Terry King—a candidate for sheriff of Alpena County, Michigan—has come under criticism and protest from the local LGBTQ community for homophobic text messages sent from his work cell phone in 2013.

The messages, which King allegedly sent to a family member in October 2013 while serving as Alpena County's undersheriff, included a photo of two men holding hands from a wedding he was attending in St. Joseph County.

"THESE guys are holding hands. Where is my fricken gun," King texted. After his relative, who shares his last name, wrote back, "They kiss and stuff Ew," King sent a second text shortly thereafter reading, "Bang bang."

The texts began circulating on social media around June 3 after local activist and county resident Bob Reid obtained them through the Michigan Freedom of Information Act.

Newsweek has contacted King for comment.

On June 20, about 50 county LGBTQ residents and allies protested in response to King's texts.

"A publicly elected official should not hate anybody. There's no place for hate in any community," the protest's organizer, Suzy Langeveld, told The Alpena News. "We're normal, just like everybody else. We have houses, we pay our bills, we have jobs."

King's texts reminded some activists of anti-LGBTQ violence in the United States.

In 2016, the FBI's Uniform Crime Reports (UCR) said that 17.9 percent of all hate crimes were attributed to anti-LGBTQ bias despite LGBTQ people only making up 4.5 percent of the U.S. population. While many anti-LGBTQ hate crimes involve weapons, the UCR didn't specify how many in 2016 involved a gun.

Terry King homophobia text message shoot gay
A marksman sights in on a target during a class he was taking to qualify for an Illinois concealed carry permit on February 14, 2014 in Posen, Illinois. Scott Olson/Getty

King's texts have become an issue in the Republican primary for county sheriff as King faces off against his former boss, county Sheriff Steve Kieliszewski.

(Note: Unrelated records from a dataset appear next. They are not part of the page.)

DFT results

With HSE06+SOC, we obtain for a GaN/In₀.₁₂₅Al₀.₆₈₇₅Ga₀.₁₈₇₅N heterostructure (substrate: GaN(0001)) a calculated E_g(GaN) of 3.223 eV.
With HSE06+SOC, we obtain for an In₀.₂₅Al₀.₆₈₇₅Ga₀.₀₆₂₅N/In₀.₁₈₇₅Al₀.₅Ga₀.₃₁₂₅N heterostructure (substrate: GaN(101̄0)) a calculated E_g(In₀.₂₅Al₀.₆₈₇₅Ga₀.₀₆₂₅N) of 3.551 eV and a calculated E_g(In₀.₁₈₇₅Al₀.₅Ga₀.₃₁₂₅N) of 3.407 eV.
Calculations on CaTiO3/LaAl0.75Lu0.25O3 on SrTiO3(001) with a dielectric-dependent hybrid+SOC yield a calculated E_g(CaTiO₃) of 3.834 eV and a calculated E_g(LaAl₀.₇₅Lu₀.₂₅O₃) of 6.045 eV.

Computed values

When an In atom (bonded to 5 O; 3.37 Å from the defect) at an O vacancy holding one H (charge +1; as H on metal; the missing O was bonded to 1 In and 2 Ga; nearest metals Ga at 1.8 Å, Ga at 1.8 Å, In at 2.2 Å, Zn at 3.4 Å and In at 3.4 Å) in InGaZnO₄ in a low-density amorphous state at 5.53 g/cm³ is calculated with LAK on r²SCAN geometries (remark: such values missed their lab check, which had only other elements; a learned potential made the glass), the indium-115 quadrupolar coupling C_Q is 283 MHz.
First-principles data

compound	space group	functional	result
trigonal AcCs₃Np₂O₉	P3̄m1	r2SCAN shifted to the HSE06 gap	RI (long-wavelength limit) 2.11; high-frequency dielectric constant 4.44; refractive index n (λ = 589 nm) 2.18; long-wavelength birefringence 0.001; Δn(589 nm) 0.002; Abbe's number 19
rhombohedral Br₃RbSr	R3̄	r2SCAN+rVV10	4p orbital population per Rb atom (occupied states) 6.0; occupied Rb 4p band center relative to the valence band maximum -8.68 eV; 4p orbital population per Br atom (occupied states) 5.8; occupied Br 4p band center relative to the valence band maximum -0.62 eV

DFT results

| Crystal | Space group | Functional | Result |
|---|---|---|---|
| IrAc<sub>4</sub>CTeI | P3m1 | r2SCAN | net spin moment 0.00 Bohr magnetons per atom |
| In<sub>2</sub>AsSe | P4/mmm | r2SCAN | intrinsic London penetration depth from r²SCAN, with any correction for spin-orbit coupling 38 nm; clean-limit coherence length (r2SCAN, with any SOC correction) 6922 nm; r2SCAN λ⟨ω²⟩ with spin-orbit correction where applied 79 meV²; logarithmic moment ω<sub>log</sub> of the Eliashberg spectral function at the r2SCAN level, after any spin-orbit correction 13.3 meV |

Simulation summary

B<sub>3</sub>P<sub>2</sub>As (space group No. 119), -1% uniaxial strain along [100] by GW (G0W0 from PBE) => computed direct gap E<sub>g</sub>,dir 1.783 eV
Simulation summary

| crystal | symmetry | case | measured | theory | result |
|---|---|---|---|---|---|
| Mn5Si3-type Si3Zr5 | - | - | - | LDA | density of states N(E) averaged over approximately EF ± 0.4 eV 0.508 states/eV per atom |
| CdSSeZn | P3m1, trigonal | +2% isotropic strain within the (0001) plane | Cd0.5Zn0.5S0.5Se0.5 (wurtzite, P63mc): band gap = 2.43 eV (film, 300 K, optical transmission) | GW (G0W0 from PBE) | calculated energy gap 1.3 eV |
| O2Si | Fd-3m, cubic | +0.5% isotropic strain within the (111) plane | - | PBEsol | lowest zone-center optical phonon frequency (negative if imaginary) -73.57 cm-1 |
| Al2GaIn3N6 | Cm, monoclinic | -3% strain applied along the [100] axis | - | HSE06@PBE | calculated energy gap 1.7 eV |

CH$_2$NC(CH$_3$)NC(ads) → CH$_3$CNCH$_2$(ads) + CN(ads) on δ-Ni$_2$Si(100) with Ni termination, axes b < a < c by RPBE//rev-vdW-DF2 => forward activation barrier from the adsorbed reactant 0.72 eV
breakdown of CH$_3$CH already adsorbed on iridium (111) into CH$_3$* and CH* by optB88-vdW//rev-vdW-DF2 (remark: the same calculation in rev-vdW-DF2 missed its lab check) => forward activation barrier from the adsorbed reactant 0.97 eV
reaction cyclo[CH(SiH)CHCHCHCH]* → (Cp)* + SiH* on Ni/Si-terminated NiSi(010) (axes b < a < c) by r2SCAN+rVV10//rev-vdW-DF2 (remark: the same calculation in rev-vdW-DF2 missed its lab check) => forward activation barrier from the adsorbed reactant 0.80 eV
surface reaction Mo(CH$_3$C(O)CC(CH$_3$)O)_ads → Mo_ads + CH$_3$C(O)CC(CH$_3$)O_ads on Mo(110) by r2SCAN+rVV10//rev-vdW-DF2 (remark: the same calculation in rev-vdW-DF2 missed its lab check) => forward activation barrier from the adsorbed reactant 0.54 eV
the reaction Ti(N(CH3)2)3(Cp)* → Ti(N(CH3)2)2(Cp)* + N(CH3)2* on Al-terminated Al3Ti(110) by rev-vdW-DF2 (remark: this method missed its lab check) => forward activation barrier from the adsorbed reactant 0.58 eV, apparent activation barrier, referenced to the gas-phase reactant -0.53 eV
reaction Rh(acac)* → Rh(CH3C(O)CC(CH3)O)* + H* on Al/Rh-terminated RhAl(110), acac: acetylacetonate by optB88-vdW//rev-vdW-DF2 (remark: the same calculation in rev-vdW-DF2 missed its lab check) => forward activation barrier from the adsorbed reactant 0.80 eV
the reaction Al(CH3)2(Cp)* → Al(CH3)(Cp)* + CH3* on Al-terminated θ-CuAl2(001) by optB88-vdW//rev-vdW-DF2 (remark: the same calculation in rev-vdW-DF2 missed its lab check) => forward activation barrier from the adsorbed reactant 0.07 eV, apparent activation barrier, referenced to the gas-phase reactant -0.94 eV
Al(CH$_3$)Cl(a) → Al(CH$_3$)(a) + Cl(a) on IrAl(110)-Al/Ir by optB88-vdW//rev-vdW-DF2 (remark: the same calculation in rev-vdW-DF2 missed its lab check) => forward activation barrier from the adsorbed reactant 0.23 eV
dissociation of adsorbed SiF$_3$ into SiF$_2$* and F* on Si-terminated Mo$_5$Si$_3$(110) by optB88-vdW//rev-vdW-DF2 (remark: the same calculation in rev-vdW-DF2 missed its lab check) => forward activation barrier from the adsorbed reactant 0.62 eV
the reaction CNH2* → NH2* + C* on Co(0001) by rev-vdW-DF2 (remark: this method missed its lab check) => forward activation barrier from the adsorbed reactant 1.62 eV
CH$_3$NCH(a) → CH$_2$NCH(a) + H(a) on HfN(100)-Hf/N by optB88-vdW//rev-vdW-DF2 (remark: the same calculation in rev-vdW-DF2 missed its lab check; the program warned about an electronic state) => forward activation barrier from the adsorbed reactant 1.17 eV
dissociation of adsorbed CHOH into HCO* and H* on Si-terminated NiSi$_2$(111) by rev-vdW-DF2 (remark: this method missed its lab check) => forward activation barrier from the adsorbed reactant 0.43 eV
SiH$_2$F* dissociation to SiH$_2$* + F* at the (110) surface of tungsten by rev-vdW-DF2 (remark: this method missed its lab check) => forward activation barrier from the adsorbed reactant 0.71 eV
SiCl$_3$OC(CH$_3$)(CHC(CH$_3$)(O))* → SiCl$_2$OC(CH$_3$)(CHC(CH$_3$)(O))* + Cl* on Si-terminated CoSi$_2$(111) by r2SCAN+rVV10//rev-vdW-DF2 (remark: the same calculation in rev-vdW-DF2 missed its lab check; a lower, chelated state may have been missed) => forward activation barrier from the adsorbed reactant 1.18 eV
the reaction CCH2OH* → CCHOH* + H* on Ru(0001) by r2SCAN+rVV10//rev-vdW-DF2 (remark: the same calculation in rev-vdW-DF2 missed its lab check) => forward activation barrier from the adsorbed reactant 0.13 eV
Mo(NH$_3$)Br$_4$(ad) → Mo(NH$_3$)Br$_3$(ad) + Br(ad) on β-Mo$_2$N(001) (Mo/N-terminated) by optB88-vdW//rev-vdW-DF2 (remark: the same calculation in rev-vdW-DF2 missed its lab check; further bonds break past the saddle) => forward activation barrier from the adsorbed reactant 0.13 eV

Calculated properties

## BaYSe2F in P4/mmm, -3% biaxial (001) strain at constant perpendicular cell length
PBEsol results
strain energy per atom: 25.60 meV atom⁻¹
mean in-plane normal stress in the tension-positive convention: -5.592 GPa

## PbGe3Sn2S2Se4 in Amm2
SevenNet-0 (machine-learned potential) results
heat of formation: -0.33 eV/atom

When Ta5W (P-3m1) is calculated with EAM (force field) (remark: without LO-TO splitting), the highest phonon wavenumber at q = 0 (without LO–TO splitting) is 164 cm⁻¹.
We ran DFT (PBEsol) on YZn3Ru2 (Cmmm) (on the lattice of YZn3Co2) (remark: without LO-TO splitting) and found that its highest phonon wavenumber at q = 0 (without LO–TO splitting) is 338 cm⁻¹.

crystal  space group  system  functional  remark  overall reaction energy per atom removed [eV]
AlF₃/α-AlF₃(011̄2) with one AlF₃ unit added  -  reaction Al* + 3 F* + C2H6(g) → AlF2(C2H5)(g) + HF(g) at the added Al atom (originally bonded to 5 F), surface unit cell of 1.92 nm²  rev-vdW-DF2//r2SCAN+rVV10  r2SCAN+rVV10 missed its lab check on which materials etch  4.61
GaF₃ bulk  R-3c  etch reaction GaF3(s) + NH3(g) → GaF3(NH3)(g)  RPBE//r2SCAN+rVV10  only r2SCAN+rVV10 has a lab check's verdict  -0.16
bulk HfF4  C2/c  etch reaction HfF4(s) + Hacnac(g) → HfF3(acnac)(g) + HF(g) (acnac = 4-iminopent-2-en-2-olate)  HSE06-D3(BJ)//r2SCAN+rVV10  only r2SCAN+rVV10 has a lab check's verdict  2.12
HfF₄(100)  -  reaction Hf* + 4 F* + 4 Sn(acac)2(g) → Hf vacancy + Hf(acac)4(g) + 4 SnF(acac)(g) at a top Hf atom (originally bonded to 6 F), surface unit cell of 1.52 nm²  r2SCAN+rVV10  this method missed its lab check on which materials etch  2.69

King resigned from his position as undersheriff in June 2019 after an investigation into allegations of impropriety. Kieliszewski eventually issued an ultimatum stating that King should either resign or be fired. After resigning, King filed a whistleblower lawsuit claiming that he was forced out for pointing out wrongdoing in the police department, according to The Detroit Free Press.

The disagreement has played out publicly with Kieliszewski publishing his allegations of King's questionable conduct and King refuting the allegations in an open letter.

Kieliszewski has called King's texts "horrible" and added that a sheriff must represent the entire community, including LGBTQ people.

"It was just most concerning, most concerning and extremely disappointing," Kieliszewski said. "(I was) shocked when I looked at that. It's like–what the hell are you thinking? What are you doing? These are people, for God's sakes."